Rich character portraits illuminate the chronicle. Most vividly, George Washington recurs as a paradoxical figure, one who achieved secular sainthood during his lifetime despite dying a slaveholder. Other key players include Thomas Jefferson (morally in favor of manumission but opposed to freeing his own human property), James Madison, and Alexander Hamilton. Lesser-known people are also revived, such as ill-fated city planner Peter Charles L’Enfant and physician/inventor William Thornton, designer of the Capitol. Equally important, Bordewich recovers the identities of men and women of African descent, among them, amateur astronomer Benjamin Banneker, a freedman from Maryland who assisted in surveying the capital; and the enslaved Oliver and Moses, master carpenters whose talents were applied to building the original home of Congress and the Presidential residence.

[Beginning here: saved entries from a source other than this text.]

Estimates from a network trained on simulations for real and hypothetical materials:

When Ba vacancy in Ba3Y3Mn3Sb4S8 in C2/m is calculated with ML-HSE06 (remark: further charges may be stable), the acceptor ionization energy (0/-) is 0.05 eV.
When Al on Sn's site in Mn2SnSiP4 in I-4 is calculated with ML-r²SCAN with HSE06 band edges (remark: further charges may be stable), the acceptor ionization energy (0/-) is 0.10 eV.
When Cr_Si in HgSiS3 in Pnma is calculated with ML-r²SCAN with HSE06 band edges (remark: further charges may be stable), the acceptor ionization energy (0/-) is 1.50 eV.
When Mg on Al's site in GaAl2Sb3 in Cc is calculated with ML-r²SCAN+rVV10 with HSE06 band edges (remark: further charges may be stable), the acceptor ionization energy (0/-) is 0.01 eV.
When Vac_Se in MgBe4TeSe4 in P21 is calculated with ML-r²SCAN+rVV10 with HSE06 band edges (remark: further charges may be stable), the acceptor ionization energy (0/-) is 2.96 eV.
We ran ML-HSE06 on C_Se in RhSbSe in P213 (remark: further charges may be stable) and found that its acceptor ionization energy (0/-) is 0.77 eV.
When Li_Mg in CaMgSi in Pnma is calculated with ML-r²SCAN with HSE06 band edges (remark: further charges may be stable), the acceptor ionization energy (0/-) is 0.00 eV.
When Se_Sb in La2AgSbS5 in Cmc21 is calculated with ML-r²SCAN with HSE06 band edges (remark: further charges may be stable), the acceptor ionization energy (0/-) is 0.33 eV.
When Eu_Ca in CaTiTeO6 in P312 is calculated with ML-HSE06 (remark: further charges may be stable), the acceptor ionization energy (0/-) is 4.31 eV.
When Mg_Cu in CuAlO2 in P63/mmc is calculated with ML-r²SCAN with HSE06 band edges (remark: further charges may be stable), the acceptor ionization energy (0/-) is 3.22 eV.
When La_Ba in BaGeO3 in C2/c is calculated with ML-DD-RSH-CAM (remark: further charges may be stable), the acceptor ionization energy (0/-) is 6.81 eV.
When N_Se in InGeSe in R-3m is calculated with ML-r²SCAN+rVV10 with HSE06 band edges (remark: further charges may be stable), the acceptor ionization energy (0/-) is 0.04 eV.
We ran ML-r²SCAN with HSE06 band edges on Vac_Ca in Ca2MgSnSe4 in I-4 (remark: further charges may be stable) and found that its acceptor ionization energy (0/-) is 0.37 eV.
We ran ML-r²SCAN+rVV10 with HSE06 band edges on Nb on Zr's site in ZrNBr in R-3m (remark: further charges may be stable) and found that its acceptor ionization energy (0/-) is 2.50 eV.
We ran ML-DD-RSH-CAM on Li_Ca in CaZn2Sb2 in P-3m1 (remark: further charges may be stable) and found that its acceptor ionization energy (0/-) is 0.00 eV.
When C_O in AlPO4 in P3121 is calculated with ML-HSE06 (remark: further charges may be stable), the acceptor ionization energy (0/-) is 5.06 eV.
When Hf_La in La3CuSnTe7 in P63 is calculated with ML-r²SCAN+rVV10 with HSE06 band edges (remark: further charges may be stable), the acceptor ionization energy (0/-) is 1.28 eV.
We ran ML-r²SCAN with HSE06 band edges on Ga on Ge's site in Ca2Ge in Pnma (remark: further charges may be stable) and found that its acceptor ionization energy (0/-) is 0.25 eV.
We ran ML-DD-RSH-CAM on Mg_In in ordered In0.25Ga0.75N in P-43m (remark: further charges may be stable) and found that its acceptor ionization energy (0/-) is 0.39 eV.
When V on Ti's site in TiO2 in P21/c is calculated with ML-r²SCAN with HSE06 band edges (remark: further charges may be stable), the acceptor ionization energy (0/-) is 2.50 eV.
When Vac_Zn in CuZnPS in R3m is calculated with ML-r²SCAN with HSE06 band edges (remark: further charges may be stable), the acceptor ionization energy (0/-) is 0.05 eV.
When Pd on Zn's site in Ag2ZnSnTe4 in I-4 is calculated with ML-r²SCAN+rVV10 with HSE06 band edges (remark: further charges may be stable), the acceptor ionization energy (0/-) is 0.44 eV.
When interstitial O in Zr2As2O9 in Cmcm is calculated with ML-HSE06 (remark: further charges may be stable), the acceptor ionization energy (0/-) is 2.65 eV.
When Co on Sb's site in SbI3 in R-3 is calculated with ML-HSE06 (remark: further charges may be stable), the acceptor ionization energy (0/-) is 0.22 eV.
We ran ML-r²SCAN with HSE06 band edges on Sn on Bi's site in DyBi2O4I in P4/mmm (remark: further charges may be stable; 4f levels left out) and found that its acceptor ionization energy (0/-) is 1.25 eV.
When N_S in MgS in R3m is calculated with ML-DD-RSH-CAM (remark: further charges may be stable), the acceptor ionization energy (0/-) is 2.09 eV.
We ran ML-r²SCAN+rVV10 with HSE06 band edges on C_S in GaS in P63/mmc (remark: further charges may be stable) and found that its acceptor ionization energy (0/-) is 0.85 eV.
We ran ML-DD-RSH-CAM on Cs_O in Cs3PO4 in Pnma (remark: further charges may be stable) and found that its acceptor ionization energy (0/-) is 6.74 eV.
When Mg_Ga in ordered Ga1.75Al0.25O3 in P-1 is calculated with ML-HSE06 (remark: further charges may be stable), the acceptor ionization energy (0/-) is 0.77 eV.
When Co_Hf in ZnHfO3 in Pnma is calculated with ML-r²SCAN with HSE06 band edges (remark: further charges may be stable), the acceptor ionization energy (0/-) is 1.55 eV.
We ran ML-DD-RSH-CAM on Se_N in CaMg3SiN4 in I41/a (remark: further charges may be stable) and found that its acceptor ionization energy (0/-) is 4.25 eV.
When N on O's site in BaGa2Si2O8 in C2/c is calculated with ML-DD-RSH-CAM (remark: further charges may be stable), the acceptor ionization energy (0/-) is 5.22 eV.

monoclinic LaInS3 [P21/m], sulfur-site vacancy, in the growth that favours it most
functional: ML-r²SCAN+rVV10 with HSE06 band edges
remark: further charges may be stable
formation energy with Fermi level in mid gap: 0.8 eV

monoclinic Cd2In2Te5 [C2], interstitial hydrogen
functional: an ML model of the study of a defect (r²SCAN+rVV10, against HSE06's band edges)
remark: further charges may be stable
defect's formation energy in mid-gap, under the growth that favours it: 1.6 eV

rhombohedral CsDyS2 [R-3m], bromine-for-sulfur substitution, in the growth that favours it most
functional: ML-r²SCAN+rVV10 with HSE06 band edges
remark: further charges may be stable
formation energy with Fermi level in mid gap: -0.4 eV

monoclinic Ba2ZnSi2O7 [C2/c], nickel-for-silicon substitution, in the growth that favours it most
functional: ML-r²SCAN with HSE06 band edges
remark: further charges may be stable
formation energy with Fermi level in mid gap: 1.3 eV

trigonal Sr3Ga3SbSi2O14 [P321], tin-for-gallium substitution, in the growth that favours it most
functional: ML-r²SCAN with HSE06 band edges
remark: further charges may be stable
formation energy with Fermi level in mid gap: 0.0 eV

BaSc(BO3)F2 [P-62c], interstitial Cu, in the growth that favours it most
functional: ML-r²SCAN with HSE06 band edges
remark: further charges may be stable
formation energy with Fermi level in mid gap: 2.8 eV

triclinic Ti3SiO8 [P-1], oxygen-site vacancy
functional: an ML model of the study of a defect (r²SCAN, against HSE06's band edges)
remark: further charges may be stable
defect's formation energy in mid-gap, under the growth that favours it: -1.2 eV

monoclinic magnesium metavanadate [C2/m], aluminum-for-magnesium substitution, in the growth that favours it most
functional: ML-r²SCAN with HSE06 band edges
remark: further charges may be stable
formation energy with Fermi level in mid gap: 0.0 eV

cubic Y3In7Ga6O24 [I4132], interstitial sodium
functional: an ML model of the study of a defect (r²SCAN, against HSE06's band edges)
remark: further charges may be stable
defect's formation energy in mid-gap, under the growth that favours it: 1.0 eV

La2MgZnTe5 [Cmc21], Zn on Mg's site, in the growth that favours it most
functional: ML-r²SCAN+rVV10 with HSE06 band edges
remark: further charges may be stable
formation energy with Fermi level in mid gap: 0.5 eV

Na6Tl2Te2P2Se9 [Cm], interstitial Na, in the growth that favours it most
functional: ML-r²SCAN with HSE06 band edges
remark: further charges may be stable
formation energy with Fermi level in mid gap: 0.6 eV

GdAgS2 [P41212], Pd on Ag's site
functional: an ML model of the study of a defect (r²SCAN, against HSE06's band edges)
remark: further charges may be stable
defect's formation energy in mid-gap, under the growth that favours it: 0.9 eV

rhombohedral InGeSe [R-3m], antimony-for-selenium substitution, in the growth that favours it most
functional: ML-r²SCAN+rVV10 with HSE06 band edges
remark: further charges may be stable
formation energy with Fermi level in mid gap: 0.8 eV

tetragonal Ba2ZrO4 [I4/mmm], interstitial hydrogen
functional: an ML model of the study of a defect (r²SCAN, against HSE06's band edges)
remark: further charges may be stable
defect's formation energy in mid-gap, under the growth that favours it: 0.6 eV

orthorhombic Y3O4Br [Cmcm], fluorine-for-oxygen substitution, in the growth that favours it most
functional: ML-r²SCAN with HSE06 band edges
remark: further charges may be stable
formation energy with Fermi level in mid gap: -1.4 eV

orthorhombic zinc monoantimonide [Pbca], tellurium-for-antimony substitution, in the growth that favours it most
functional: ML-r²SCAN with HSE06 band edges
remark: further charges may be stable
formation energy with Fermi level in mid gap: 1.0 eV

Y3Cu3Sb4 [I-43d], S on Sb's site, in the growth that favours it most
functional: ML-r²SCAN with HSE06 band edges
remark: further charges may be stable
formation energy with Fermi level in mid gap: 1.6 eV

monoclinic lanthanum oxide [C2/m], fluorine-for-oxygen substitution, in the growth that favours it most
functional: ML-r²SCAN with HSE06 band edges
remark: further charges may be stable
formation energy with Fermi level in mid gap: -1.5 eV

monoclinic La3SbO3 [C2/m], tin-for-antimony substitution, in the growth that favours it most
functional: ML-r²SCAN with HSE06 band edges
remark: further charges may be stable
formation energy with Fermi level in mid gap: -0.3 eV

tetragonal SrTiN2 [P4/nmm], lithium-for-strontium substitution, in the growth that favours it most
functional: ML-r²SCAN with HSE06 band edges
remark: further charges may be stable
formation energy with Fermi level in mid gap: 1.9 eV

orthorhombic Mg2(BO3)F [Pnma], nitrogen-for-oxygen substitution, in the growth that favours it most
functional: ML-r²SCAN with HSE06 band edges
remark: further charges may be stable
formation energy with Fermi level in mid gap: 2.3 eV

orthorhombic silver indium sulfide, tin-for-indium substitution
functional: an ML model of the study of a defect (r²SCAN, against HSE06's band edges)
remark: further charges may be stable
defect's formation energy in mid-gap, under the growth that favours it: 0.1 eV

rhombohedral Dy2Te6SeO17 [R3], chlorine-for-oxygen substitution
functional: an ML model of the study of a defect (r²SCAN, against HSE06's band edges, with one trapped carrier's self-interaction removed)
remark: further charges may be stable
defect's formation energy in mid-gap, under the growth that favours it: 1.7 eV

monoclinic K2GeSe4 [P21/c], potassium-on-selenium antisite, in the growth that favours it most
functional: ML-r²SCAN with HSE06 band edges
remark: further charges may be stable
formation energy with Fermi level in mid gap: 1.6 eV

A fitted model's guesses for possibly hypothetical materials:

According to ML-r2SCAN, orthorhombic Ba1 Ga1 P11 Th7 (space group P212121) has a predicted Eg of 0.3 eV.
According to ML-r2SCAN+rVV10, orthorhombic Bi1 La4 Se2 Sn1 (space group Imma) has a heat of formation of -1.7 eV/atom.
At the ML-r2SCAN level, Fe3Sc2 (space group I4/mmm) shows an incompressibility of 94 GPa.
At the ML-HSE06 with spin–orbit coupling level, Mg0.375Zn0.625S/AlP0.5625As0.4375 (substrate: GaAs(001)) (remark: this method failed a lab check) shows a valence band offset (first layer relative to the second layer) of -1.2 eV.
At the ML-HSE06 level, the (001) surface of Cs4VSe4 (space group I41/acd) (from the bulk band edges) shows an ionization potential (IP) of 3.2 eV.
At the ML-HSE06 on a learned potential's paths level, O vacancy (V(O)) diffusion in orthorhombic Cd1 Cu2 Ga4 O10 (space group Pca21) (ion charge: -2, path: the easiest) shows an activation barrier for hopping of 1.0 eV.
At the ML-r2SCAN+rVV10 with HSE06 band edges level, the interface between La(001) and LaOBr(001) shows a ΦBn of 0.6 eV.
At the ML-r2SCAN level, a MgCu2-type YbNi2(110) slab shows a work function Φ of 3.5 eV.
At the ML-r2SCAN level, a-Se72Sb18Te10 (remark: a learned potential made the glass) shows a zero-frequency dielectric constant of 20.
At the ML model of a dielectric-dependent hybrid with spin–orbit coupling level, BiScO3/Y0.5La0.5ScO3 (substrate: LaScO3(001)) (remark: this method failed a lab check) shows a valence band offset (first layer relative to the second layer) of 0.8 eV.
According to ML-r2SCAN, a tetragonal Cu2 Hg1 O4(100) slab (space group I41/a) has an ionization potential (IP) of 6.3 eV.
At the ML-r2SCAN+rVV10 level, amorphous Sn29P26Ga24W21 oxide (remark: a learned potential made the glass) shows a Young's modulus (Y) of 62 GPa.
At the ML-r2SCAN level, TaTi2Ga2SiO11 (space group P-31m) shows an incompressibility of 225 GPa.
According to ML-r2SCAN+rVV10 with HSE06 band edges, an Al dopant on a Be site (AlBe) in triclinic Be3 Ga1 Mg9 Se13 (space group P1) (remark: further charges may be stable) has an E(+1/0) - E_VBM of 1.7 eV.
At the ML-r2SCAN on a learned potential's paths level, O vacancy (V(O)) diffusion in orthorhombic Ga1 O3 Y1 (space group Pnma) (ion charge: -2, path: the easiest) shows an activation barrier for hopping of 0.6 eV.
At the ML-r2SCAN+rVV10 with HSE06 band edges level, a native Te interstitial (Te(i)) in rhombohedral S1 Sb2 Te2 (space group R-3m) (at the defect's most favorable μ limit) (remark: further charges may be stable) shows a formation energy with the Fermi level at midgap of 2.1 eV.
According to ML-r2SCAN+rVV10, a-Te41Se34Sr13La12 (remark: a learned potential made the glass) has a volumetric mass density of 5.4 g/cm³.
According to ML-r2SCAN, rhombohedral O8 Pt3 Sr2 (space group R-3m) has an electron band mass of 2.2 m_e.
According to ML-r2SCAN+rVV10 with HSE06 band edges, Sc on the Sn site (ScSn) in tetragonal As4 Sc2 Si1 Sn1 (space group I-4) (at the defect's most favorable μ limit) (remark: further charges may be stable) has a formation energy with the Fermi level at midgap of 1.0 eV.
At the ML-r2SCAN and r2SCAN+rVV10 level, tetragonal Ca1 Cl4 Rb2 (space group I4/mmm) shows an εs of 8.
According to ML-r2SCAN with HSE06 band edges, a Ge dopant on a P site (GeP) in monoclinic zinc diphosphide (space group P21/c) (remark: further charges may be stable) has an acceptor ionization energy (0/-1) of 0.9 eV.
According to ML-r2SCAN, an orthorhombic As1 Gd3 O5 Zr1(110) slab (space group Cmc21) has an E_surf of 1.0 J/m².
At the ML-r2SCAN level, Ti2V2Sb3 (space group C2/m) shows a heat of formation of -0.4 eV/atom.
At the ML-r2SCAN+rVV10 level, a KBr(100)/BaCl2(001) stack (remark: this method failed a lab check) shows a work per unit area to separate the interface into two free surfaces of 0.3 J/m².
At the ML-r2SCAN+rVV10 with HSE06 band edges level, Fe(110) on Y2Si2O7(111) (thortveitite structure) shows a ΦBn of 2.2 eV.
At the ML-r2SCAN+rVV10 level, a Cs2S3(110)/CaMg2Bi2(0001) stack (remark: this method failed a lab check) shows a work per unit area to separate the interface into two free surfaces of 0.4 J/m².
At the ML-r2SCAN level, amorphous Ti44Ni31Zr25 alloy (remark: a learned potential made the glass) shows a formation energy of -0.2 eV/atom.
At the ML-r2SCAN+rVV10 level, monoclinic Ag4GeSe4·14H2O (space group C2) shows an electron band mass of 0.5 m_e.
According to ML-r2SCAN and r2SCAN+rVV10, trigonal Au3 Cs1 Se2 (space group P-3m1) has an electronic dielectric constant of 6.0.
According to ML-PBEsol, an orthorhombic B1 Ta2 Tc1(010) slab (space group Cmcm) has a work function Φ of 4.9 eV.
At the ML-r2SCAN+rVV10 with HSE06 band edges level, the Ir(100)/single-layer HfS2 contact (remark: this method failed a lab check) shows a ΦBn of 0.7 eV.
At the ML-r2SCAN level, the (010) surface of Sn2W3Si4 (space group Fmm2) shows a r2SCAN-calculated carbon adsorption energy ΔE_C of 2.2 eV.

ML estimates for materials that may not exist.

Task: estimate the ML-r2SCAN with HSE06 band edges result for S_P in triclinic manganese tetraphosphide (P-1, no. 2) (in the growth that favours it most) (remark: further charges may be stable).
Answer: formation energy with Fermi level at valence band top (charge -1) 3.0 eV

Q: What does ML-r2SCAN with HSE06 band edges give for Mg_Lu in tetragonal Lu2O2Te (I4/mmm, no. 139) (in the growth that favours it most) (remark: further charges may be stable)?
A: The formation energy with Fermi level at valence band top (charge -1) is 1.1 eV.

Q: What does ML-r2SCAN with HSE06 band edges give for O on P's site in BaGe2P2 (P42mc) (in the growth that favours it most) (remark: further charges may be stable)?
A: The formation energy with Fermi level at valence band top (charge -1) is 3.0 eV.

Q: What does ML-r2SCAN with HSE06 band edges give for H_i in tetragonal BaSr2GaO4F (I4/mcm, no. 140) (in the growth that favours it most) (remark: further charges may be stable)?
A: The formation energy with Fermi level at valence band top (charge -1) is 6.3 eV.

Task: estimate the ML-r2SCAN+rVV10 with HSE06 band edges result for Li_Cd in orthorhombic rubidium cadmium bromide (Fdd2, no. 43) (in the growth that favours it most) (remark: further charges may be stable).
Answer: formation energy with Fermi level at valence band top (charge -1) 2.3 eV

Task: estimate the ML-r2SCAN with HSE06 band edges result for Ge_As in tilasite (CaMg(AsO4)F) (in the growth that favours it most) (remark: further charges may be stable).
Answer: formation energy with Fermi level at valence band top (charge -1) 3.8 eV

Task: estimate the ML-r2SCAN+rVV10 with HSE06 band edges result for Zr_Ho in orthorhombic CsHoZnTe3 (Cmcm, no. 63) (in the growth that favours it most) (remark: further charges may be stable).
Answer: formation energy with Fermi level at valence band top (charge -1) 2.4 eV

Q: What does ML-r2SCAN+rVV10 with HSE06 band edges give for interstitial H in SbI3 (R-3) (in the growth that favours it most) (remark: further charges may be stable)?
A: The formation energy with Fermi level at valence band top (charge -1) is 3.1 eV.

Q: What does ML-r2SCAN with HSE06 band edges give for Al_Mg in rhombohedral Mg3SO6 (R-3, no. 148) (in the growth that favours it most) (remark: further charges may be stable)?
A: The formation energy with Fermi level at valence band top (charge -1) is 8.4 eV.

Task: estimate the ML-r2SCAN with HSE06 band edges result for V_Mo in tetragonal La2MoO6 (P4_2/mnm, no. 136) (in the growth that favours it most) (remark: further charges may be stable).
Answer: formation energy with Fermi level at valence band top (charge -1) 9.0 eV

Q: What does ML-r2SCAN with HSE06 band edges give for Sn vacancy in Be3ZrSn2O9 (Pmm2) (in the growth that favours it most) (remark: further charges may be stable)?
A: The formation energy with Fermi level at valence band top (charge -1) is 8.8 eV.

Q: What does ML-r2SCAN with HSE06 band edges give for F_Te in tetragonal tellurium dioxide (P4_12_12, no. 92) (in the growth that favours it most) (remark: further charges may be stable)?
A: The formation energy with Fermi level at valence band top (charge -1) is 5.0 eV.

Q: What does ML-r2SCAN with HSE06 band edges give for La on Ca's site in CaTiSiO5 (C2/c) (in the growth that favours it most) (remark: further charges may be stable)?
A: The formation energy with Fermi level at valence band top (charge -1) is 5.7 eV.

Task: estimate the ML-r2SCAN with HSE06 band edges result for H_i in tetragonal copper indium diselenide (I-42d, no. 122) (in the growth that favours it most) (remark: further charges may be stable).
Answer: formation energy with Fermi level at valence band top (charge -1) 2.9 eV

Task: estimate the ML-r2SCAN with HSE06 band edges result for N_O in monoclinic RaSn(PO4)2 (C2/c, no. 15) (in the growth that favours it most) (remark: further charges may be stable).
Answer: formation energy with Fermi level at valence band top (charge -1) 5.5 eV

Q: What does ML-r2SCAN with HSE06 band edges give for V_Pu in monoclinic YPu2BiS6 (P2_1, no. 4) (in the growth that favours it most) (remark: further charges may be stable)?
A: The formation energy with Fermi level at valence band top (charge -1) is 2.7 eV.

Details of principal construction in the Federal District mount slowly, indicative of the project’s real-life pace. Money was constantly in short supply, superintendents and commissioners mired in financial schemes then periodically dismissed, and building designs and city grids subject to endless revision. By 1797, the aging Washington had left public office and the government’s temporary location in Philadelphia, retiring to his Mount Vernon estate. Still a “hale” and “majestic figure” at 66, he regularly returned to the District to monitor its progress. Washington: The Making of the American Capital duly marches to its namesake’s passing, two weeks shy of the deadline to deliver the American “metropolis.” By then, the city’s groundwork had been firmly laid.
Bordewich rounds out his worthy, intriguing tale with an epilogue, briefly visiting the burning of the capital by British troops during the War of 1812 and President
Ulysses S. Grant’s vow to restore its infrastructure and architecture. The narrative ends with a glimpse of the grandeur that visitors to Washington, DC, recognize today.